== Text segment ==
=====

How to Implement First Touch Attribution with RudderStack

Written by shikhar-bhuddi | Published 2023/05/25
Tech Story Tags: rudderstack | attribution | customer-data-platform | customer-data-management | google-bigquery | data-warehouse | growth-marketing | founder-stories

TLDRAttribution can be an overwhelming problem to solve. Use a CDP like RudderStack, and employ its JS source to solve for your first touch attribution logic and customer journeys easily.via the TL;DR App

Everybody says “attribution is the holy grail of marketing” but how many growth teams actually go the extra mile to build a robust and accurate attribution model?

With an explosion of channels and devices, prospects are interacting with brands from varied sources, and customer acquisition channels do not talk to each other (unless you make them do so).

Therefore, GTM teams have two options – rely on their guts and assumptions of customer journeys or collect and model the touchpoints that a customer has with their brand. Either way, as GTM becomes more and more revenue-centric, the answer to what channels are working should be precisely defined, and should reflect the truth.

What is attribution and why is it important?

For the uninitiated (founders and non-marketing folks) – attribution in marketing refers to the process of identifying and assigning credit to the marketing channels or touchpoints that contributed to a desired customer action, such as making a purchase or completing a lead form. The goal of attribution is to understand which marketing efforts are most effective in driving conversions and to optimise marketing spend accordingly.

There are several different attribution models that marketers can use, including first-touch attribution, last-touch attribution, and multi-touch attribution. First-touch attribution gives credit to the first touchpoint a customer has with a brand, while last-touch attribution gives credit to the final touchpoint before a conversion. Multi-touch attribution assigns credit to all touchpoints along the customer journey.

=====

== Exercise directions ==
According to the article on first touch attribution with RudderStack, which attribution model gives credit to the final touchpoint before a conversion?

=====

Calculated properties

## Pd₆CuAu₂Zn₃ (space group Cmmm)
LDA results
remark: doubtful: it includes the strain energy of another functional's geometry
energy relative to the composition-weighted average of Pd₂AuZn and Pd₂CuZn in their P4/mmm forms: 15.38 meV per atom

=====

== Solution to this task ==
Last-touch attribution